PROVIDED TEXT
31,000 Votes for Conservation

Release date: 16 May 2011

The European Outdoor Conservation Association is celebrating today having seen over 31,000 people across Europe get online and vote for conservation.
 
A great step forward for conservation
A great step forward for conservation

Following a successful pilot project last year with Trail Magazine in the UK, the European Outdoor Conservation Association (EOCA) set up partnerships with 4 national magazines across Europe, to encourage members of the public to get involved by choosing which projects should be supported by the Association’s 2001/12 funding round. In conjunction with Trail (UK), Sport Partner, Bike & Trekking and Lift magazines (The Netherlands), Alpin (Germany) and National Geographic Germany, shortlisted projects were showcased both in the magazines and online and the general public were then asked to go to the magazines’ websites to vote.

 
31,000 votes for conservation!
31,000 votes for conservation!

“This is a fantastic result”, enthused Holger Bismann, President of EOCA and Managing Director of Patagonia Europe, “It not only puts EOCA on a great platform, in front of 1.5 million people throughout Europe, but also shows the public what the outdoor industry is doing in terms of conservation. Most of all, it is great to see that so many people across Europe are passionate enough about nature conservation to want to get involved”.

TASK GOAL
List every magazine named in the press release about votes for conservation.

PROVIDED RECORDS
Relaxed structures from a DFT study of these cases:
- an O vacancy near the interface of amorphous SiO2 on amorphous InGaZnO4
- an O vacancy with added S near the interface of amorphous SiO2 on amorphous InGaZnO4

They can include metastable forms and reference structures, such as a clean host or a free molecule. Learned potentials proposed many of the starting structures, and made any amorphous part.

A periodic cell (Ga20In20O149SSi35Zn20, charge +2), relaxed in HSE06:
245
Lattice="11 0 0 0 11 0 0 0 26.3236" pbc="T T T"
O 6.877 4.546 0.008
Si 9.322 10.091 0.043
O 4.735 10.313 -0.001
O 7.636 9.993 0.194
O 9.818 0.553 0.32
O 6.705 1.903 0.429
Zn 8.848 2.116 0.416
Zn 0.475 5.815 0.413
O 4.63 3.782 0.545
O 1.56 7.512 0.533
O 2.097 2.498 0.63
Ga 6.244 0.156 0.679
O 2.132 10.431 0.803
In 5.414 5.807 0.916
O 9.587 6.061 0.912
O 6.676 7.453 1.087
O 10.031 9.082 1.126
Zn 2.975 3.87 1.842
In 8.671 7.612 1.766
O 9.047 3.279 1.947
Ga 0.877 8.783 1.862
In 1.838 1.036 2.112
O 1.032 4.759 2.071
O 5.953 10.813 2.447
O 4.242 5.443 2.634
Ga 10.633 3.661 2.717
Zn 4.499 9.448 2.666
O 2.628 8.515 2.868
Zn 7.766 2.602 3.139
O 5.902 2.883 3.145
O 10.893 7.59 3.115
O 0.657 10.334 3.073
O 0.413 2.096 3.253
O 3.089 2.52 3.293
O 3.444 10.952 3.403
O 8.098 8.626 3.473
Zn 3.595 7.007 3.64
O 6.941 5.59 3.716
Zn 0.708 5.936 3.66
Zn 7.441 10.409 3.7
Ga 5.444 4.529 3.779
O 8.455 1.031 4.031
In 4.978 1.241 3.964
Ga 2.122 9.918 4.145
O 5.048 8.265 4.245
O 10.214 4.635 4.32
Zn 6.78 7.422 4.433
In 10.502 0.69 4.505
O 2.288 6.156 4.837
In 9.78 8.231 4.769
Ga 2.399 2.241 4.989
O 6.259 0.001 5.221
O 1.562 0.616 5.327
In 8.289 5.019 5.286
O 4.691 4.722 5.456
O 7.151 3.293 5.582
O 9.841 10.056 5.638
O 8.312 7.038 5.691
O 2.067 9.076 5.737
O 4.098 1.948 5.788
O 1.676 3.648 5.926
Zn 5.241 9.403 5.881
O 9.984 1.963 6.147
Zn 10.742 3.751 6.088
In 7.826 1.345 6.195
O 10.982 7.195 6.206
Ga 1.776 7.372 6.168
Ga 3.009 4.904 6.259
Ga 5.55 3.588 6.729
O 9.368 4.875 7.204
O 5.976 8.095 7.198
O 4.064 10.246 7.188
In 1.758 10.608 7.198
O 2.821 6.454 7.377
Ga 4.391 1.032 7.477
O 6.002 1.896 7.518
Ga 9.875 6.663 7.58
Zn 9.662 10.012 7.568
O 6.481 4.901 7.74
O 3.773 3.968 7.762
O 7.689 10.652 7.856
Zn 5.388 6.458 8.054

==

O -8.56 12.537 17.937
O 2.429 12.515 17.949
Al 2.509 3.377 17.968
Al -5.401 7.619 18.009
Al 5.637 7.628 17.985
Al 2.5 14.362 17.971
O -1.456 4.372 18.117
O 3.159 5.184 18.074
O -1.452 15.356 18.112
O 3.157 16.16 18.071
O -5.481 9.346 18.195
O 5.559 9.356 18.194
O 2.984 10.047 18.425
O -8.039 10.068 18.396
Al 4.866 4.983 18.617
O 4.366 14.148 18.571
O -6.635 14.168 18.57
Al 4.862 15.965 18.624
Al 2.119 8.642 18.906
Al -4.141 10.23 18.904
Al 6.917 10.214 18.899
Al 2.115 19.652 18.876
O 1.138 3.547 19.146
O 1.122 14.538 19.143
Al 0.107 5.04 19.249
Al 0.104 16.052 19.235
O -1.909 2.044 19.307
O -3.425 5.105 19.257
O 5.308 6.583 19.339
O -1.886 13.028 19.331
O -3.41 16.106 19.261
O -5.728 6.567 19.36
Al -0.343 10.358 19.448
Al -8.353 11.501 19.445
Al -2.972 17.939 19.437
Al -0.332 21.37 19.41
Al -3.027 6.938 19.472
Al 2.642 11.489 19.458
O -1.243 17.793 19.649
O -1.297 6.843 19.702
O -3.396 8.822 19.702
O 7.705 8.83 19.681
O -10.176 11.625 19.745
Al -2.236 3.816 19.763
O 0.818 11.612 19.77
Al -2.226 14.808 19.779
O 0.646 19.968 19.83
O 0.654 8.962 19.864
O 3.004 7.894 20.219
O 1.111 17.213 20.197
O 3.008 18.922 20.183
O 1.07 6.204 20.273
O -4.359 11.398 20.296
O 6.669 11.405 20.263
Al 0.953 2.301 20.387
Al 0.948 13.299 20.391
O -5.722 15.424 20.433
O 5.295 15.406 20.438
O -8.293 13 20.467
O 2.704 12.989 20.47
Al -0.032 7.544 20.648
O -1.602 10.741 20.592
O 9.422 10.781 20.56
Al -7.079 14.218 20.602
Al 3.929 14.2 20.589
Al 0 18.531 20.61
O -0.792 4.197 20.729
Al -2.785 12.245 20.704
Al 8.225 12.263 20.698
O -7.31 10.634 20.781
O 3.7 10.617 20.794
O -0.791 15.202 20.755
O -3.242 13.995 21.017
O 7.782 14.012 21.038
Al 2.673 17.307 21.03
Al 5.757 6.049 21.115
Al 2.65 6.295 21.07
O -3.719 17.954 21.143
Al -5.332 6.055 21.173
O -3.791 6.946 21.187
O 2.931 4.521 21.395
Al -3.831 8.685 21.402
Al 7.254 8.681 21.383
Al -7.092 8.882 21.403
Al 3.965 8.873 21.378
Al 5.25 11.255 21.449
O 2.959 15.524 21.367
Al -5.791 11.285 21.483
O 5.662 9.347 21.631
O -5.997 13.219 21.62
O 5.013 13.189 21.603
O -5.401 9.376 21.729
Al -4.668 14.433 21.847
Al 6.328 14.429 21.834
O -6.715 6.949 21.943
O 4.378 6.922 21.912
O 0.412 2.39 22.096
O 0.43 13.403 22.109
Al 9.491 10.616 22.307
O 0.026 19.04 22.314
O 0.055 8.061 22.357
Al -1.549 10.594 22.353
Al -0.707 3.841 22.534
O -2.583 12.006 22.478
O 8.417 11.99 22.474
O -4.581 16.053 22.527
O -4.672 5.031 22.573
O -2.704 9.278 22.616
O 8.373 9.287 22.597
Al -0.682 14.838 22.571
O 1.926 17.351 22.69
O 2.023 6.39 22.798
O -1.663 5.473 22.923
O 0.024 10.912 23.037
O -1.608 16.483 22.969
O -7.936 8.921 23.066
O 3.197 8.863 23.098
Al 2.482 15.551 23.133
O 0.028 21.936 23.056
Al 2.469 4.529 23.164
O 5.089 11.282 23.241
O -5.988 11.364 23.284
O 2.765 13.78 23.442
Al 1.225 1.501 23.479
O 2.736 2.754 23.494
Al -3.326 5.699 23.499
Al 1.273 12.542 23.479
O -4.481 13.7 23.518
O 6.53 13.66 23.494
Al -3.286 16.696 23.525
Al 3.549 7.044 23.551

TASK RESPONSE
- Trail
- Sport Partner
- Bike & Trekking
- Lift
- Alpin
- National Geographic Germany